Cite as: 2001 WY 5, 16 P.3d 712


 OCTOBER TERM, A.D. 2000

January 19, 2001

 JAMES GRAHAM, Appellant (Defendant),
v.
THE STATE OF WYOMING, Appellee (Plaintiff).

Appeal from the District Court of Sweetwater County

The Honorable Jere Ryckman, Judge

Representing Appellant:

Sylvia Lee Hackl, State Public Defender; Donna D. Domonkos, Appellate Counsel; Tina N. Hughes, Assistant Appellate Counsel.

Representing Appellee:

Gay Woodhouse, Wyoming Attorney General; Paul S. Rehurek, Deputy Attorney General; D. Michael Pauling, Senior Assistant Attorney General; Kimberly A. Baker, Senior Assistant Attorney General; Theodore E. Lauer, Director, Jeffrey Moll and Sean Persin, Student Interns, of the Prosecution Assistance Program.

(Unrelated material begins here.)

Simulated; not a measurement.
{"formula": "C3H14FInN2O6P2", "space_group": "P-1", "property": "effective masses", "method": {"name": "r²SCAN+rVV10 without spin–orbit coupling or phonons, as the bare bands' conductivity masses, averaged over each edge's carriers at 300 K", "program": "The DFT code and BoltzTraP2 26.3.1", "known_error": "We have no test on bands as narrow as its holes', whose masses depend strongly on the functional, and whose real carriers often hop as small polarons, while in our tests the electrons' masses of 12 semiconductors were 8% off HSE06's."}, "notes": ["A carrier's mass is the harmonic mean over directions.", "The distance to the next band is the least at one k-point, among the states within 0.1 eV of the edge.", "A density-of-states mass gives the effective density of states at 300 K, and can lie under the conductivity mass where a band isn't parabolic.", "Values are capped at 50 mₑ. A heavier mass is only rough, and the interpolation's noise can make it far too light.", "Coordinates of k are in the reciprocal axes of the conventional cell.", "The remaining notes are on the crystal's structure and ground state.", "The gap in r²SCAN+rVV10 is typically 20 to 30% too narrow, by our tests."], "structure": {"cell": {"a": 5.422, "b": 10.146, "c": 10.235, "alpha": 113.26, "beta": 95.38, "gamma": 93.35}, "sites": [["N", "2i", 0.107, 0.1236, 0.4288], ["N", "2i", 0.3351, 0.0207, 0.1409], ["H", "2i", -0.0114, 0.1913, 0.2679], ["H", "2i", 0.055, 0.8429, 0.5217], ["H", "2i", 0.057, 0.3986, 0.5113], ["H", "2i", 0.082, 0.0143, 0.3651], ["H", "2i", 0.2378, 0.0253, 0.0514], ["H", "2i", 0.2197, 0.4351, 0.3846], ["H", "2i", 0.2264, 0.5933, 0.7423], ["H", "2i", 0.2505, 0.143, 0.5099], ["H", "2i", 0.2438, 0.9435, 0.1665], ["H", "2i", 0.2929, 0.607, 0.2056], ["H", "2i", 0.3829, 0.3859, 0.5143], ["H", "2i", 0.4244, 0.2423, 0.2167], ["H", "2i", 0.5076, 0.9859, 0.1162], ["H", "2i", 0.4641, 0.8357, 0.664], ["In", "2i", 0.2256, 0.2617, 0.8981], ["C", "2i", 0.1571, 0.2106, 0.343], ["C", "2i", 0.2072, 0.3679, 0.4452], ["C", "2i", 0.3782, 0.1648, 0.2621], ["P", "2i", 0.2106, 0.6107, 0.8845], ["P", "2i", 0.3235, 0.7533, 0.2998], ["O", "2i", 0.0382, 0.3281, 0.0835], ["O", "2i", 0.1197, 0.8261, 0.2434], ["O", "2i", 0.2256, 0.4636, 0.8874], ["O", "2i", 0.2945, 0.7682, 0.4498], ["O", "2i", 0.4163, 0.1838, 0.7094], ["O", "2i", 0.4301, 0.7198, 0.9757], ["F", "2i", 0.1938, 0.0484, 0.8899]], "relaxed_in": "r²SCAN+rVV10", "starting_structure": "a measured one from the Crystallography Open Database"}, "values": {"electron_mass_mₑ": 1.8, "electron_masses_by_direction_mₑ": {"at 9° from a": 0.89, "at 13° from b": 2.1, "at 3° from the normal to the ab plane": 12}, "electron_density_of_states_mass_mₑ": 2.8, "effective_density_of_conduction_states_at_300_K_per_cm3": 1.1e+20, "conduction_bottom_at": "Γ", "distance_to_the_next_conduction_band_eV": 0.12, "hole_mass_mₑ": 17, "hole_masses_by_direction_mₑ": {"at 5° from a": 6.7, "at 13° from [011]": 38, "at 2° from [01−1]": "over 50"}, "hole_density_of_states_mass_mₑ": 13, "effective_density_of_valence_states_at_300_K_per_cm3": 1.2e+21, "valence_top_at": "zone-boundary point k = (0, 0, 0.5)", "distance_to_the_next_valence_band_eV": 0.0}, "ground_state": {"method": "r²SCAN+rVV10", "program": "dft", "energy_above_hull_meV_per_atom": 59, "magnetic_order": "none"}, "notes_on_the_results": {"notes": ["Holes, whose edge lies at the zone-boundary point k = (0, 0, 0.5): 6.68 mₑ at 5° from a, 38.5 at 13° from [011] and 170 at 2° from [01−1], with a harmonic mean of 16.5. Their density-of-states mass, with all bands and valleys, is 12.9 mₑ. At the edge's own wavevector, the next band lies 0.06 eV lower. Among the states within 0.1 eV of the edge, that vertical distance falls to zero."]}, "run_times": {"this_property": ["r²SCAN+rVV10 single point with band energies, 5 runs (58 atoms, 24 k-points): from 18 s (bands at 58 k-points) to 59 s (bands at 320 k-points) on 16 vCPUs (AMD EPYC), summing to 3.5 min.", "BoltzTraP2, band interpolation and Boltzmann transport (58 atoms, 8 bands, 504 irreducible k-points): 7 s on 4 vCPUs (AMD EPYC).", "Together these used 56 vCPU-minutes."]}}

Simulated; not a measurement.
{"formula": "Mg5ZnO6", "space_group": "C2/m", "property": "phonon spectrum", "method": {"name": "harmonic phonons by finite displacements in r²SCAN", "program": "The DFT code for the forces and phonopy 4.13 for the interpolation, with our own scripts for the force constants and sums", "known_error": "In our tests of r²SCAN on insulators without moments, the highest optical frequency at Γ, without any longitudinal shift, was typically 1.3% from the measured one (91 crystals) and the entropy at 298 K 1.2% (62), with nine in ten within about 6 and 4%, but one soft polar mode was 30% too low."}, "notes": ["The force constants are from frozen waves at 12 distinct wavevectors, on a superlattice that is at least 11 Å across.", "The LO–TO splitting is from Born charges and ε∞ found by perturbation theory with r²SCAN.", "The optical frequencies at Γ are without the shift of the longitudinal modes.", "The sums over the modes are given whether or not the crystal survives to each temperature, and leave out anharmonicity and thermal expansion.", "An instability between the calculated wavevectors could be missed, as could a weak one to a uniform strain.", "The Debye temperature is that of a Debye spectrum with the same mean frequency, and can lie far from the usual one, which rests on the sound waves.", "The dispersion's lines are in the reciprocal axes of the conventional cell, and run from Γ up to the wave that doubles the primitive cell. A point with * is interpolated, which is least sure for the lowest branches, and can make a real mode imaginary. At ζ = 0 the longitudinal modes have their shift for that direction.", "Wavevectors q are in the reciprocal axes of the conventional cell. After ≡ comes the shortest equivalent one.", "The remaining notes are on the crystal's structure and ground state.", "The gap in r²SCAN is typically 20 to 30% too narrow, by our tests."], "values": {"has_imaginary_modes": false, "highest_frequency_cm-1": 696, "optical_frequencies_at_gamma_cm-1": [185, 192, 196, 276, 289, 301, 302, 342, 344, 345, 355, 375, 379, 380, 384, 389, 390, 401, 403, 403, 407, 423, 432, 465, 475, 496, 498, 510, 513, 520, 525, 528, 575], "highest_longitudinal_frequency_at_gamma_cm-1": 696, "frequencies_at_zone_boundary_cm-1": {"q = (0, 0, 1/2)": [139, 139, 170, 170, 179, 246, 261, 290, 300, 319, 324, 329, 360, 364, 373, 373, 377, 381, 393, 395, 395, 397, 399, 409, 424, 430, 479, 479, 482, 490, 517, 518, 522, 528, 647, 676], "q = (1, 0, 0) ≡ (0, 1, 0)": [141, 156, 176, 179, 222, 240, 260, 280, 281, 300, 302, 320, 335, 343, 344, 350, 355, 372, 381, 403, 406, 412, 415, 419, 432, 439, 439, 465, 476, 519, 524, 527, 544, 574, 628, 657], "q = (1/2, 1/2, 0)": [148, 158, 176, 194, 221, 258, 265, 277, 296, 305, 321, 335, 336, 340, 365, 379, 389, 391, 396, 398, 403, 409, 414, 415, 426, 436, 439, 448, 461, 468, 532, 540, 546, 560, 621, 648], "q = (1/2, 1/2, 1/2)": [155, 156, 171, 222, 234, 252, 261, 275, 277, 282, 296, 308, 344, 345, 346, 360, 363, 384, 392, 393, 401, 404, 406, 414, 414, 439, 441, 447, 450, 516, 542, 555, 569, 577, 602, 629], "q = (1, 0, 1/2) ≡ (0, 1, 1/2)": [159, 164, 171, 243, 248, 255, 268, 273, 276, 279, 299, 323, 356, 371, 377, 378, 391, 392, 393, 395, 397, 408, 408, 423, 424, 429, 432, 435, 439, 449, 545, 557, 574, 581, 602, 604]}, "dispersion_cm-1": {"(ζ, 0, 0)": {"ζ = 0": [0, 0, 0, 188, 196, 198, 276, 289, 301, 302, 342, 344, 345, 355, 375, 379, 384, 389, 389, 401, 401, 403, 403, 423, 432, 465, 475, 496, 498, 510, 513, 520, 525, 528, 575, 695], "ζ = 1/2*": [144, 146, 173, 207, 208, 255, 270, 274, 290, 309, 319, 330, 339, 373, 373, 382, 383, 384, 392, 395, 397, 403, 410, 411, 423, 430, 432, 445, 481, 485, 520, 522, 551, 589, 590, 663], "ζ = 1": [141, 156, 176, 179, 222, 240, 260, 280, 281, 300, 302, 320, 335, 343, 344, 350, 355, 372, 381, 403, 406, 412, 415, 419, 432, 439, 439, 465, 476, 519, 524, 527, 544, 574, 628, 657]}, "(0, ζ, 0)": {"ζ = 0": [0, 0, 0, 185, 192, 203, 276, 289, 302, 302, 342, 344, 345, 355, 375, 380, 384, 389, 390, 393, 403, 403, 407, 423, 432, 465, 475, 496, 498, 510, 513, 520, 525, 528, 575, 695], "ζ = 1/2*": [87, 105, 153, 184, 195, 216, 267, 280, 300, 301, 327, 327, 345, 355, 360, 362, 370, 379, 392, 394, 399, 400, 404, 426, 438, 451, 466, 478, 494, 495, 501, 532, 554, 566, 580, 683], "ζ = 1": [141, 156, 176, 179, 222, 240, 260, 280, 281, 300, 302, 320, 335, 343, 344, 350, 355, 372, 381, 403, 406, 412, 415, 419, 432, 439, 439, 465, 476, 519, 524, 527, 544, 574, 628, 657]}, "(0, 0, ζ)": {"ζ = 0": [0, 0, 0, 189, 196, 197, 276, 289, 301, 302, 342, 344, 345, 355, 375, 379, 380, 389, 389, 401, 403, 403, 407, 423, 432, 465, 475, 495, 498, 510, 513, 518, 525, 528, 575, 696], "ζ = 1/4*": [84, 85, 147, 188, 188, 209, 266, 267, 305, 311, 315, 353, 361, 362, 366, 379, 383, 389, 392, 401, 402, 405, 412, 422, 423, 448, 472, 474, 490, 496, 514, 516, 524, 528, 617, 688], "ζ = 1/2": [139, 139, 170, 170, 179, 246, 261, 290, 300, 319, 324, 329, 360, 364, 373, 373, 377, 381, 393, 395, 395, 397, 399, 409, 424, 430, 479, 479, 482, 490, 517, 518, 522, 528, 647, 676]}}, "density_of_states": {"bin_width_cm-1": 40, "percent_of_modes": [0, 0, 1, 4, 5, 4, 8, 9, 8, 17, 17, 8, 3, 6, 4, 3, 2, 0]}, "mean_frequency_cm-1": 379, "mean_frequency_by_element_cm-1": {"Mg": 347, "Zn": 183, "O": 438}, "debye_temperature_of_the_mean_frequency_K": 727, "widest_gap_cm-1": 0, "zero_point_energy_meV_per_atom": 70.5, "vibrational_free_energy_meV_per_atom": {"50 K": 70, "100 K": 70, "200 K": 65, "298 K": 53, "600 K": -19, "1000 K": -170}, "vibrational_entropy_J_per_K_mol_atoms": {"50 K": 0.2, "100 K": 1.9, "200 K": 8.4, "298 K": 15.0, "600 K": 29.9, "1000 K": 42.1}, "isochoric_heat_capacity_J_per_K_mol_atoms": {"50 K": 0.8, "100 K": 4.9, "200 K": 14.1, "298 K": 18.8, "600 K": 23.1, "1000 K": 24.3}, "isochoric_specific_heat_at_298_K_J_per_g_K": 0.797, "mean_on_site_force_constant_N_per_m": {"Mg": 188, "Zn": 150, "O": 191}, "rms_displacement_along_one_axis_at_298_K_Å": {"Mg": 0.064, "Zn": 0.067, "O": 0.064}, "rms_displacement_along_one_axis_at_0_K_Å": {"Mg": 0.047, "Zn": 0.04, "O": 0.051}, "rms_displacement_by_axis_at_298_K_Å": {"Mg": {"a": 0.064, "b": 0.064, "c": 0.064}, "Zn": {"a": 0.068, "b": 0.067, "c": 0.067}, "O": {"a": 0.064, "b": 0.064, "c": 0.064}}}, "structure": {"cell": {"a": 5.164, "b": 8.94, "c": 5.163, "beta": 109.51}, "sites": [["Mg", "2a", 0, 0, 0], ["Mg", "4g", 0, 0.3346, 0], ["Mg", "4h", 0, 0.1669, 0.5], ["Zn", "2d", 0, 0.5, 0.5], ["O", "4i", 0.2467, 0, 0.7535], ["O", "8j", 0.2472, 0.1687, 0.2479]], "relaxed_in": "r²SCAN", "starting_structure": "a calculated one from the Alexandria database"}, "ground_state": {"method": "r²SCAN", "program": "dft", "energy_above_hull_meV_per_atom": 15, "magnetic_order": "none"}, "notes_on_the_results": {"notes": ["The zone's boundary is listed only where a wave doubles the cell. The softest mode there has 73% of its kinetic energy on Zn and 18% on Mg, and moves the atoms mostly along a. Zn moves furthest.", "The spectrum has no gap wider than 6 cm⁻¹."]}, "run_times": {"this_property": ["r²SCAN single point, 27 runs (12 atoms, 144 k-points): 13 to 26 s each on 4 vCPUs (Intel Xeon), summing to 10 min.", "r²SCAN single point, 158 runs: from 6 s (24 atoms, 72 k-points) to 66 s (72 atoms, 24 k-points) on 16 vCPUs, summing to 53 min.", "r²SCAN DFPT permittivity and Born charges with their ground state (12 atoms, 84 k-points, further k-points of its own for the field's response): 10 s on 16 vCPUs (AMD EPYC).", "phonopy, phonon spectrum and thermal properties from given force constants (12 atoms): 15 s on 4 vCPUs (Intel Xeon).", "phonopy, phonon density of states from given force constants (12 atoms): 8 s on 4 vCPUs (Intel Xeon).", "phonopy, phonon dispersion from given force constants (12 atoms): 2 s on 4 vCPUs (Intel Xeon).", "Together these used 15 vCPU-hours."]}}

Before LEHMAN, C.J., and THOMAS, GOLDEN, HILL, and KITE, JJ.

GOLDEN, Justice.

[1]             The Wyoming legislature has authorized the sentencing judge in a criminal case to order a defendant convicted of a crime to pay to the victim of his crime actual pecuniary damages suffered by that victim resulting from the defendants crime.  Wyo. Stat. Ann. 7-9-102, 103 (LEXIS 1999).  A sentencing judge ordered James P. Graham, who was convicted of the crimes of obtaining property by false pretenses,[1] to pay $4,243.44 to one of his victims and $19,916 to another victim.  Graham appeals the sentencing judges order, claiming the amounts ordered are excessive.  We affirm in part, reverse in part, and remand with directions.

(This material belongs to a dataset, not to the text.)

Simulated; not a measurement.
{"formula": "Tm5Mg24", "space_group": "I-43m", "property": "relaxed structure and formation energy", "method": {"name": "r²SCAN", "program": "our DFT code", "known_error": "On compounds of trivalent lanthanides with 4f in the core in our tests, it missed measured volumes by 1.5% and five formation enthalpies by 0.1 eV per atom on average. Its competing phases and elements may have used any of our builds. Put on one zero, their energies agreed within 0.13 meV per atom in nine of ten, but about one magnetic run in fifty ended in another state."}, "notes": ["A learned potential took the relaxation's first steps, and DFT finished it. No distortion of lower symmetry was looked for, except any that an order of spins or orbitals brings, so the crystal may be unstable against one.", "The hull is built from a list of measured and predicted phases of these elements, in the same method. Most of those were relaxed by a learned potential and then loosely by DFT, which in a few left the potential's cell as it was.", "The states at the Fermi level are averaged over about 0.1 eV.", "A label such as Tm1 counts that element's sites, in the structure's order.", "The formation energy is relative to hcp Tm (taken without spin, though weak 5d moments would lower that metal by about 25 meV per atom in r²SCAN with 4f frozen) and hcp Mg.", "Our list of phases has no other structure of this formula, so none was compared.", "Tm is calculated as trivalent, with its 4f electrons held in the core, so their moment and levels are left out. Its PAW file is pslibrary's, regenerated with an added f projector that was set by agreement with VASP.", "Holding 4f in the core leaves false steps in formation energy from one lanthanide to the next. The energy above the hull mostly cancels these steps. A frozen 4f shell overstates the lanthanides' contraction."], "structure": {"cell": {"a": 11.168}, "sites": [["Tm", "2a", 0, 0, 0], ["Tm", "8c", 0.186, 0.186, 0.186], ["Mg", "24g", 0.0903, 0.0903, 0.719], ["Mg", "24g", 0.1437, 0.1437, 0.4668]], "relaxed_in": "r²SCAN", "before_relaxation": {"source": "a measured one from the Crystallography Open Database", "space_group": "I-43m", "cell": {"a": 11.215}, "sites": [["Tm", "2a", 0, 0, 0], ["Tm", "8c", 0.1848, 0.1848, 0.1848], ["Mg", "24g", 0.0915, 0.0915, 0.7222], ["Mg", "24g", 0.1432, 0.1432, 0.4658]]}}, "values": {"formation_energy_eV_per_atom": -0.045, "energy_above_hull_meV_per_atom": 0, "band_gap_eV": 0.0, "states_at_fermi_level_per_eV_per_atom": 0.6, "unenhanced_sommerfeld_coefficient_mJ_per_K2_per_mol_of_atoms": 1.41, "density_g_per_cm3": 3.4, "volume_Å3_per_atom": 24.02, "magnetic_order_without_4f_moments": "none", "dimensions_of_bonding": 3, "is_polar": false, "nearest_neighbours_Å": {"Mg–Mg": 2.85, "Tm–Mg": 3.21}, "neighbours": {"Tm1": "12 Mg at 3.45 Å and 4 Tm at 3.60 Å", "Tm2": "15 Mg at 3.21 to 3.64 Å and 1 Tm at 3.60 Å", "Mg1": "8 Mg at 2.85 to 3.39 Å and 4 Tm (2 at 3.43, 1 at 3.45 and 1 at 3.55 Å) [distorted icosahedron]", "Mg2": "11 Mg at 2.94 to 3.39 Å and 2 Tm at 3.21 and 3.64 Å"}, "lowest_mixture_of_other_formulas": [{"formula": "Tm4Mg25", "space_group": "R3m", "share_of_atoms": 0.824, "formation_energy_eV_per_atom": -0.033, "structure_is_by_analogy": true}, {"formula": "TmMg2", "space_group": "P6_3/mmc", "share_of_atoms": 0.176, "formation_energy_eV_per_atom": -0.076, "structure_is_from": "the Materials Project"}], "energy_above_that_mixture_meV_per_atom": -4}, "measured": ["Measured at an unlisted temperature: a = 11.215 Å (source paper unknown; COD 7246795). The relaxed volume is 1.2% smaller. In the measured cell, the relaxed fractional coordinates put every atom within 0.05 Å of its measured place.", "Measured: volume 24.32 Å³/atom (diffraction).", "Measured: volume 24.27 Å³/atom (diffraction)."], "notes_on_the_results": {"notes": ["The relaxed crystal is itself among the listed phases, one from the Materials Project, and the Materials Project or the COD lists a sample in its space group.", "Weak moments appear on a coarse mesh of k-points, but not on the finest."]}, "run_times": {"relaxation_and_ground_state": ["The learned potential PET-OMat, first guess at the structure, which DFT may not use (29 atoms): 11 s on 4 vCPUs (AMD EPYC).", "Our DFT code, r²SCAN single point, 2 runs (29 atoms): 24 s (4×4×4 k-mesh, light settings) and 1.9 min (3×3×3 k-mesh, spin-polarised) on 4 vCPUs (AMD EPYC).", "Our DFT code, r²SCAN single point, 4 runs (29 atoms, spin-polarised): from 14 s (4×4×4 k-mesh, light settings) to 64 s (5×5×5 k-mesh) on 16 vCPUs (AMD EPYC), summing to 2.6 min.", "Our DFT code, r²SCAN relaxation, 2 runs (29 atoms, 4×4×4 k-mesh, spin-polarised, 4 steps): 55 to 65 s each on 16 vCPUs (AMD EPYC).", "Our DFT code, r²SCAN single point with band energies (29 atoms, 4×4×4 k-mesh, bands at 32 k-points): 29 s on 16 vCPUs (AMD EPYC).", "Together these used 91 vCPU-minutes."]}}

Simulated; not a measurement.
{"formula": "Ba3SrPt2O9", "space_group": "P-3m1", "property": "magnetic ground state among collinear orders", "method": {"name": "r²SCAN", "program": "dft", "known_error": "On oxides and halides that come out as metals without a U in our tests, it told rightly whether a magnet has a net moment or is an antiferromagnet in 25 of 44, and gave moments to 32 of 38 that have no magnetic order. Its competing phases and elements may have used one too. Put on one zero, their energies agreed within 0.13 meV per atom in nine of ten, but about one magnetic run in fifty ended in another state."}, "notes": ["The moments are spins alone, and a site's is that within a sphere whose radius is about 0.4 of its atom's shortest bond.", "A label such as O1 counts that element's sites, in the structure's order.", "The values with spin–orbit coupling rest on a further run, with no atom moved and the spins started along c. All the others leave it out.", "Without a U, r²SCAN can turn an insulating oxide or halide with moments into a metal.", "r²SCAN can give a metal moments that are too large, or that the real one lacks, and can choose the wrong order."], "caution": "Some of these results are doubtful; see the notes after them.", "values": {"magnetic_order": "ferromagnetic", "kind_of_order_is_decided_in_this_method": true, "net_moment_μB_per_formula_unit": 2.0, "magnetisation_T": 0.1, "site_moments_μB": {"Pt": 0.34, "O1": 0.16, "O2": 0.08}, "spin_polarisation_at_fermi_level_percent": -100, "whole_band_gap_of_the_insulating_spin_eV": 1.85, "with_spin_orbit": {"sizes_of_spin_moments_μB": {"Pt": 0.0, "O": 0.0}, "net_spin_moment_μB_per_formula_unit": 0.0}, "without_it_on_the_same_k_points": {"sizes_of_spin_moments_μB": {"Pt": 0.34, "O": 0.11}, "net_spin_moment_μB_per_formula_unit": 2.0}, "list_of_orders": [{"order": "parallel spins", "energy_meV_per_magnetic_atom": 0}, {"order": "spins opposed in none of the Pt–Pt pairs at 4.10 Å and all at 6.12 Å", "energy_meV_per_magnetic_atom": 9.2}, {"order": "spins opposed in 1/6 of the Pt–Pt pairs at 4.10 Å and 1/3 at 6.12 Å", "energy_meV_per_magnetic_atom": 18.3}, {"order": "spins opposed in 1/3 of the Pt–Pt pairs at 4.10 Å and 1/3 at 6.12 Å", "energy_meV_per_magnetic_atom": 27}]}, "structure": {"cell": {"a": 5.906, "c": 7.372}, "sites": [["Ba", "1a", 0, 0, 0], ["Ba", "2d", "1/3", "2/3", 0.3194], ["Sr", "1b", 0, 0, 0.5], ["Pt", "2d", "1/3", "2/3", 0.845], ["O", "3e", 0.5, 0, 0], ["O", "6i", 0.1809, 0.8191, 0.6933]], "relaxed_in": "r²SCAN", "starting_structure": "a calculated one from the Alexandria database"}, "ground_state": {"method": "r²SCAN", "program": "dft", "energy_above_hull_meV_per_atom": 36}, "notes_on_the_results": {"notes": ["By their coarse meshes of k-points, the list's energies can be several meV off.", "The polarisation is averaged over about 0.1 eV, and is negative since it favours the minority spin.", "The pairs that O bridges at over 140° are Pt–O–Pt at 4.10 Å (180°).", "This is the lowest state found from 12 collinear starts. The list's distances and energies, per Pt, are from rougher runs with fewer k-points, on the structure relaxed from parallel spins. With the full k-points, and relaxed only where that promised a gain, the best other state lies 11.5 meV per Pt higher. The list leaves out further states, from +32 up.", "The Pt ions lie on a symmetry axis and, by a rough count from the net moment, may have their d level partly filled. Uniform strains that split it led to no clearly lower state, but no run started from a Jahn–Teller distortion that alternates from ion to ion. So r²SCAN could have missed a gap that needs such a distortion, or an order of the orbitals or charges.", "The ground state's Fermi level lies about 0.3 eV below a gap of about 1.4 eV, with 2 holes between them for every 15 atoms. It is a half-metal, with its gap in the majority spin.", "Its states at the Fermi level have no value with spin–orbit coupling, since the ground state and the further runs with it and without it don't all have the same net moment, which may or may not be the coupling's doing.", "The moments vanish in a run with spin–orbit coupling, so the magnetic order that is given may exist only without it."]}}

[2]             Graham entered into a written contract in July 1997 to build Mr. and Mrs. Walt Mortimer a 24 feet by 30 feet multi-story garage for the stated sum of $22,850.  The parties amended their contract by adding concrete work for $1,650.00 and water and sewer work for approximately $1,600. The Mortimers paid $16,000 to Graham.  On September 18, 1997, Graham promised in writing to complete the project by October 15, 1997.  Graham laid the footers and the foundation for the garage but did nothing more. There were defects in Grahams work.  The foundation wall was not level, and Graham failed to leave a knock-out for a walk-in door. According to Mr. Mortimer, the foundation was out of plum [sic] completely and had to be built up in order to do the garage.  Because Graham failed to perform the contract, the Mortimers hired another builder to complete the project, paying him somewhere in the vicinity of $22,000 or $23,000.  The Mortimers also filed a civil action against Graham because of his failure to perform the contract.  Graham failed to answer in that action, and in June 1998 the Mortimers obtained a default judgment against him for the principal sum of $19,916, plus interest and costs.  Graham did not appeal that judgment.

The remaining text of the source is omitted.